[Experiment] Squeeze and Excitation
Trying out Squeeze and Excitation.
Looks really good.
Code: https://github.com/tensorflow/minigo/pull/673 (Brian would be nice for you to take a look)
Inspirations:
- https://arxiv.org/abs/1709.01507
- https://github.com/LeelaChessZero/lczero-training/blob/master/tf/tfprocess.py#L533
Results
Trained 6 networks, 2 each of baseline, Squeeze And Excitation (SE) and SE + bias
- Tensorboard shows lower error in all metrics
- Played 40 games for each of the last 5 checkpoints against a fixed external engine (LZ60)

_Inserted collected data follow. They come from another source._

Si 3.885 6.862 15.52
Si 1.165 9.548 15.486
Si 6.591 4.084 15.551
Si 6.523 9.502 15.677
Si -0.511 5.287 16.554
Si -0.106 0.215 16.666
Si 5.63 5.874 16.712
Si 8.338 2.994 16.753
Si 7.322 7.544 16.848
Si 2.804 8.474 16.849
Si 4.907 10.797 16.828
Si 2.026 2.463 16.884
O 9.361 4.194 17.263
O 0.911 1.304 17.479
O 0.326 6.173 17.641
O 3.884 9.628 17.593
H 9.981 10.385 17.69
O 5.362 0.862 18.099
O 8.103 2.108 18.102
H 5.254 5.546 18.113
O 2.412 3.018 18.367
O 2.291 8.02 18.359
O 7.636 7.54 18.471
Hf 0.611 7.155 19.25
O 3.16 0.642 19.634
Si 4.785 1.02 19.592
O 9.961 8.527 19.726
O -0.399 0.482 19.913
Hf 8.787 1.781 19.867
Hf 1.523 2.06 19.888
Hf 3.246 9.401 19.854
O 9.797 5.812 19.962
O -0.177 3.169 20.122
O 5.072 2.465 20.244
O 1.298 9.331 20.183
O 4.195 5.081 20.299
Hf 8.29 7.248 20.286
O 7.532 0.456 20.405
O 1.772 6.198 20.445
O 5.23 10.514 20.393
Si -0.228 9.834 20.458
O 3.994 7.733 20.611
O 8.347 3.569 20.689
Si 9.761 4.361 20.756
Si 4.179 3.62 21.006
Si 3.301 6.27 20.958
O 2.651 3.123 21.069
O 7.715 8.987 21.191
Si 6.627 10.28 21.387
O 7.096 6.176 21.583
O 1.424 0.948 21.911
O -0.545 9.833 22.042
O 3.168 9.801 22.057
O -0.741 4.721 22.288
O 9.326 7.313 22.314
O 5.776 9.077 22.375
O 4.82 3.949 22.487
O 3.324 6.351 22.56
Si 2.718 0.321 22.748
O 6.794 0.38 22.716
O 9.215 1.536 22.907
O 3.885 1.371 22.952
Hf 7.362 7.927 23.068
Hf 4.102 8.125 23.091
Hf -0.094 0.373 23.219
Si 9.76 6.014 23.199
Hf 6.551 5.025 23.252
Si 7.663 1.536 23.406
O 6.914 2.946 23.457
O 5.742 6.84 23.725
O 8.324 5.744 23.967
O 1.89 0.036 24.15
O 0.177 6.27 24.116
Hf 4.492 2.788 24.216
O 2.237 8.176 24.244
O 7.923 8.966 24.599
O 4.701 9.163 24.789
O 7.736 1.069 25.014
Si 1.375 6.956 24.95
O -0.424 10.31 24.964
O 2.851 3.337 25.127
O 5.62 4.365 25.255
O 5.134 1.412 25.504
O 2.5 5.924 25.496
Hf 1.464 9.621 25.772
Hf 8.669 10.098 25.943
O 0.723 7.845 26.148
Si 6.559 1.317 26.174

tensorflow code was very slow in inference. It was mentioned that averagepool is slower than reduce_average, I investigated but it appeared and disappeared unclear why.
https://github.com/hujie-frank/SENet the site of the paper
Some links I used to profile performance
add_run_metadata from: https://www.tensorflow.org/guide/graph_viz
chrome tracing from: https://towardsdatascience.com/howto-profile-tensorflow-1a49fb18073d
chrome trace of SE:

(was .json renamed for git)timeline_01.txt
@sethtroisi From a quick survey of the paper, the Squeeze-Excite (SE) approach looks very similar to what @lightvector has been doing with global properties. The main difference seems to be that SE only considers average pooling (though they suggest other aggregations), while the later suggests that max pooling might also be useful.
See https://github.com/lightvector/GoNN#update-oct-2018 for some further reading of his research into the topic. He also discuss a bunch of other topics you might find inspiring for similar enhancements.
What do you want to do with this issue, now that we're doing it? :)
I'm planning to include details from v17 in this issue then we'll close it out
Cross Eval is showing v17 as much stronger which I'm going to 80% attribute to this change!!!

great
What's the computational cost (if any) of SE versus non-SE, holding number of blocks constant?
+2% on TPU for training, +1% for inference.
On my personal machine I had to pin some operation to the GPU or it was 2x slower.
they post another paper, i don't know if it is related with go game Gather-Excite: Exploiting Feature Context in Convolutional Neural Networks
Jie Hu, Li Shen, Samuel Albanie, Gang Sun, Andrea Vedaldi https://arxiv.org/abs/1810.12348
@sethtroisi, you might want to update your LeelaChessZero link to: https://github.com/LeelaChessZero/lczero-training/blob/master/tf/tfprocess.py#L645
What if bias is used instead of weighting (gamma)? Can it be confirmed that the presence of the former won't already give the same improvement as having both?